Brazil rejected aid from G7 countries to fight wildfires in the Amazon, with a top official telling French President Emmanuel Macron to take care of "his home and his colonies."
More than 80,000 forest fires have broken out in Brazil since the beginning of the year, just over half of them in the massive Amazon basin that regulates part of Earth's carbon cycle and climate. G7 countries made the $20 million aid offer to fight the blazes at the Biarritz summit hosted by Macron, who insisted they should be discussed as a top priority.
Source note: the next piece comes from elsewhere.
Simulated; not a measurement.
{"formula": "C5H3CdN5O2", "space_group": "P2_1/c", "property": "electric field gradients and quadrupole couplings", "method": {"name": "r²SCAN+rVV10", "program": "dft", "known_error": "In our tests on 74 crystals, 83 quadrupole couplings of various elements lay typically 10% from the measured ones, and within 25% four times in five, though small ones can be far off."}, "notes": ["The gradients are for atoms at rest. Vzz is the tensor's principal value of largest size. A coupling is the size of eQVzz/h, for the isotope's tabulated quadrupole moment Q (Stone, IAEA, INDC(NDS)-0833, 2021). A site's number counts its element's sites in the structure's order.", "Our tests had no ²H, and no ¹⁴N in a molecule. Where water or a CH₃, NH₃ or NH₄ group turns, a measured coupling is an average, and can be far smaller.", "The remaining notes are on the crystal's structure and ground state.", "r²SCAN makes azides too stable beside N₂. So an azide can seem stable though the real one would release energy by giving off N₂.", "The gap in r²SCAN+rVV10 is typically 20 to 30% too narrow, by our tests."], "values": {"sites": {"Cd": {"Vzz_1e21_V_per_m2": 6.03, "asymmetry": 0.51}, "C1": {"Vzz_1e21_V_per_m2": 3.66, "asymmetry": 0.31}, "C2": {"Vzz_1e21_V_per_m2": 2.45, "asymmetry": 0.71}, "C3": {"Vzz_1e21_V_per_m2": 3.49, "asymmetry": 0.58}, "C4": {"Vzz_1e21_V_per_m2": 3.19, "asymmetry": 0.77}, "C5": {"Vzz_1e21_V_per_m2": 3.49, "asymmetry": 0.6}, "O1": {"Vzz_1e21_V_per_m2": -11.7, "asymmetry": 0.73, "isotope": "17O", "quadrupole_coupling_size_MHz": 7.23, "highest_NQR_line_MHz": 2.0}, "O2": {"Vzz_1e21_V_per_m2": -12.0, "asymmetry": 0.55, "isotope": "17O", "quadrupole_coupling_size_MHz": 7.41, "highest_NQR_line_MHz": 2.11}, "N1": {"Vzz_1e21_V_per_m2": 6.82, "asymmetry": 0.38, "Vzz_axis": "towards a neighbouring N", "isotope": "14N", "quadrupole_coupling_size_MHz": 3.37, "highest_NQR_line_MHz": 2.85}, "N2": {"Vzz_1e21_V_per_m2": -1.0, "asymmetry": 0.26, "Vzz_axis": "towards a neighbouring N", "isotope": "14N", "quadrupole_coupling_size_MHz": 0.494, "highest_NQR_line_MHz": 0.402}, "N3": {"Vzz_1e21_V_per_m2": -8.28, "asymmetry": 0.43, "Vzz_axis": "at 59° to its shortest bond (to C)", "isotope": "14N", "quadrupole_coupling_size_MHz": 4.09, "highest_NQR_line_MHz": 3.51}, "N4": {"Vzz_1e21_V_per_m2": -2.02, "asymmetry": 0.19, "Vzz_axis": "at 89° to its shortest bond (to N)", "isotope": "14N", "quadrupole_coupling_size_MHz": 0.999, "highest_NQR_line_MHz": 0.795}, "N5": {"Vzz_1e21_V_per_m2": -10.8, "asymmetry": 0.5, "Vzz_axis": "at 58° to its shortest bond (to C)", "isotope": "14N", "quadrupole_coupling_size_MHz": 5.32, "highest_NQR_line_MHz": 4.65}, "H1": {"Vzz_1e21_V_per_m2": 2.76, "asymmetry": 0.05, "isotope": "2H", "quadrupole_coupling_size_MHz": 0.191, "highest_NQR_line_MHz": 0.146}, "H2": {"Vzz_1e21_V_per_m2": 2.73, "asymmetry": 0.07, "isotope": "2H", "quadrupole_coupling_size_MHz": 0.189, "highest_NQR_line_MHz": 0.145}, "H3": {"Vzz_1e21_V_per_m2": 2.67, "asymmetry": 0.06, "isotope": "2H", "quadrupole_coupling_size_MHz": 0.185, "highest_NQR_line_MHz": 0.141}}}, "structure": {"cell": {"a": 11.519, "b": 10.016, "c": 6.467, "beta": 99.39}, "sites": [["Cd", "4e", 0.0823, 0.1348, 0.1465], ["C", "4e", 0.1104, 0.6676, 0.7584], ["C", "4e", 0.235, 0.6237, 0.7553], ["C", "4e", 0.3302, 0.7091, 0.815], ["C", "4e", 0.3612, 0.0408, 0.1885], ["C", "4e", 0.4555, 0.5448, 0.7515], ["O", "4e", 0.0279, 0.5855, 0.6955], ["O", "4e", 0.097, 0.7166, 0.322], ["N", "4e", 0.1589, 0.194, 0.4897], ["N", "4e", 0.2079, 0.1083, 0.6017], ["N", "4e", 0.2514, 0, 0.19], ["N", "4e", 0.2556, 0.0256, 0.7053], ["N", "4e", 0.4406, 0.6699, 0.8135], ["H", "4e", 0.3149, 0.6891, 0.3602], ["H", "4e", 0.3744, 0.1419, 0.1368], ["H", "4e", 0.4547, 0.0118, 0.7481]], "relaxed_in": "r²SCAN+rVV10", "starting_structure": "a measured one from the Crystallography Open Database"}, "ground_state": {"method": "r²SCAN+rVV10", "program": "dft", "energy_above_hull_meV_per_atom": 284, "magnetic_order": "none"}, "notes_on_the_results": {"notes": ["By Löwdin's projections, N1's p orbital along the axis of Vzz holds 1.17 electrons, and the two across it 1.47 each on average; N3's p orbital along the axis of Vzz holds 1.60 electrons, and the two across it 1.16 each on average; N5's p orbital along the axis of Vzz holds 1.63 electrons, and the two across it 1.11 each on average. These counts move charge from anions to cations, so they compare only between sites with like neighbours, and to about 0.03 electron. In our tests such counts followed large changes of a gradient, but not always those of about 10%."]}, "run_times": {"this_property": ["r²SCAN+rVV10 single point with electric field gradients (64 atoms, 60 k-points): 31 s on 16 vCPUs (AMD EPYC).", "r²SCAN+rVV10 single point (64 atoms, 60 k-points): 43 s on 16 vCPUs (AMD EPYC).", "Together these used 20 vCPU-minutes."]}}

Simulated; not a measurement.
{"formula": "C10H14Cl2CoN2O2", "space_group": "P-1", "property": "orbital make-up of the electronic states", "method": {"name": "r²SCAN+rVV10, with Löwdin's projections of the states", "program": "our DFT code", "known_error": "In our tests on 61 crystals, our DFT code and VASP agreed within 0.05 eV on a centre and 1 point on a share nine times in ten, but another choice of orbitals often changes a share by 10 to 60% of itself, and typically moves a centre by 0.1 eV, or by 0.3 for an early metal's d and 0.7 for a metal's p."}, "notes": ["Our DFT code projects the states on free atoms' orbitals, made orthogonal by Löwdin's method, and our own script averages over energy, so counts and shares are approximate.", "A shell's centre is the mean energy of the middle 80% of its filled states, over all its element's atoms, and its marks are the means around their 10% and 90% points. Its count includes its share of the bonds, so a formally empty shell has one too.", "Energies are from the valence-band top, and states are counted down to −12 eV. A shell may have gaps between its marks, so its centre is a mean and needn't be a level. Weight in a distant band can pull a mark far out, and the centre too.", "The shares of the highest filled and the lowest empty state are means over any states that are degenerate with them. Those within 0.3 eV can differ, since a flatter band nearby can outweigh that state.", "The rest of the states lies in shells that aren't named, such as most elements' outer s, or in no orbital, as between the atoms. Most metals' empty p shells aren't projected on, so their neighbours' counts and shares take in part of that weight.", "The remaining notes are on the crystal's structure and ground state.", "Without a U, the gap in r²SCAN+rVV10 of a compound with moments on an open d shell can be several times too narrow.", "r²SCAN+rVV10 can choose the wrong magnetic order, or give one to a crystal that really has none."], "caution": "Some of these results are doubtful; see the notes after them.", "values": {"filled_shells": {"N 2p": {"electrons_per_atom": 3.6, "centre_eV": -5.26, "lower_mark_eV": -10.6, "upper_mark_eV": -2.2}, "H 1s": {"electrons_per_atom": 0.6, "centre_eV": -6.97, "lower_mark_eV": -10.6, "upper_mark_eV": -3.8}, "Co 3d": {"electrons_per_atom": 7.2, "centre_eV": -1.85, "lower_mark_eV": -4.6, "upper_mark_eV": -0.1}, "C 2p": {"electrons_per_atom": 2.9, "centre_eV": -5.68, "lower_mark_eV": -10.6, "upper_mark_eV": -2.1}, "O 2p": {"electrons_per_atom": 5.0, "centre_eV": -5.78, "lower_mark_eV": -9.1, "upper_mark_eV": -2.7}, "Cl 3p": {"electrons_per_atom": 5.7, "centre_eV": -2.3, "lower_mark_eV": -3.5, "upper_mark_eV": -1.5}}, "shares_within_0.3_eV_of_the_valence_band_top_percent": {"Co 3d": 88, "Cl 3p": 6, "C 2p": 2, "O 2p": 1, "N 2p": 1, "the rest": 1}, "shares_within_0.3_eV_of_the_conduction_band_bottom_percent": {"Co 3d": 89, "C 2p": 6, "O 2p": 2, "N 2p": 1, "Cl 3p": 1, "the rest": 1}, "shares_of_the_highest_filled_state_percent": {"Co 3d": 85, "Cl 3p": 7, "C 2p": 4, "O 2p": 2, "N 2p": 1, "the rest": 1}, "shares_of_the_lowest_empty_state_percent": {"Co 3d": 88, "C 2p": 6, "O 2p": 2, "N 2p": 1, "Cl 3p": 1, "the rest": 1}}, "structure": {"cell": {"a": 6.098, "b": 6.448, "c": 8.397, "alpha": 108.15, "beta": 103.51, "gamma": 97.77}, "sites": [["N", "2i", 0.0284, 0.148, 0.2672], ["H", "2i", 0.0895, 0.3827, 0.7628], ["H", "2i", 0.2475, 0.4074, 0.047], ["H", "2i", 0.2975, 0.7878, 0.4564], ["H", "2i", 0.3246, 0.9267, 0.7736], ["H", "2i", 0.3834, 0.2327, 0.333], ["H", "2i", 0.4161, 0.2469, 0.0038], ["H", "2i", 0.4398, 0.3916, 0.6555], ["Co", "1a", 0, 0, 0], ["C", "2i", 0.0733, 0.3165, 0.6241], ["C", "2i", 0.1425, 0.7755, 0.4979], ["C", "2i", 0.1579, 0.8555, 0.6747], ["C", "2i", 0.2378, 0.2349, 0.386], ["C", "2i", 0.2675, 0.3223, 0.5643], ["O", "2i", 0.2746, 0.2591, 0.0395], ["Cl", "2i", 0.2739, 0.7622, 0.0704]], "relaxed_in": "r²SCAN+rVV10", "starting_structure": "a measured one from the Crystallography Open Database"}, "ground_state": {"method": "r²SCAN+rVV10", "program": "our DFT code", "energy_above_hull_meV_per_atom": 167, "magnetic_order": "antiferromagnetic"}, "notes_on_the_results": {"notes": ["What a shell has below the lowest energy that is counted, as in the 2s bands of N, O and F, is left out, so its count can be short. That limit may run through a band here, so the marks and centres of N 2p, H 1s and C 2p may depend on it.", "The remaining notes are on the crystal's structure and ground state.", "Its volume ends 6% smaller than in the measured structure from which it began. The calculation leaves out thermal and zero-point expansion."]}, "run_times": {"this_property": ["Our DFT code, r²SCAN+rVV10 single point with density of states (62 atoms, 48 k-points, 384-point k-mesh for the density of states, spin-polarised): 3.8 min on 16 vCPUs (AMD EPYC)."]}}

The international pledges came despite tensions between European countries and President Jair Bolsonaro, who has accused rich countries of treating the region like a "colony" and suggested the West is angling to exploit Brazil's natural resources.
"We appreciate [the offer], but maybe those resources are more relevant to reforest Europe," Onyx Lorenzoni, chief of staff to President Bolsonaro, told the G1 news website. "Macron cannot even avoid a foreseeable fire in a church that is a world heritage site," he added, referring to the fire in April that devastated the Notre Dame Cathedral. "What does he intend to teach our country?"
About 60% of the Amazon region is in Brazil, although the vast forest also spans parts of Bolivia, Colombia, Venezuela, Ecuador, French Guiana, Guyana, Peru and Suriname. The Amazon's rainforests are a major absorber of carbon dioxide from the atmosphere and described by environmentalists as a critical defense against climate change.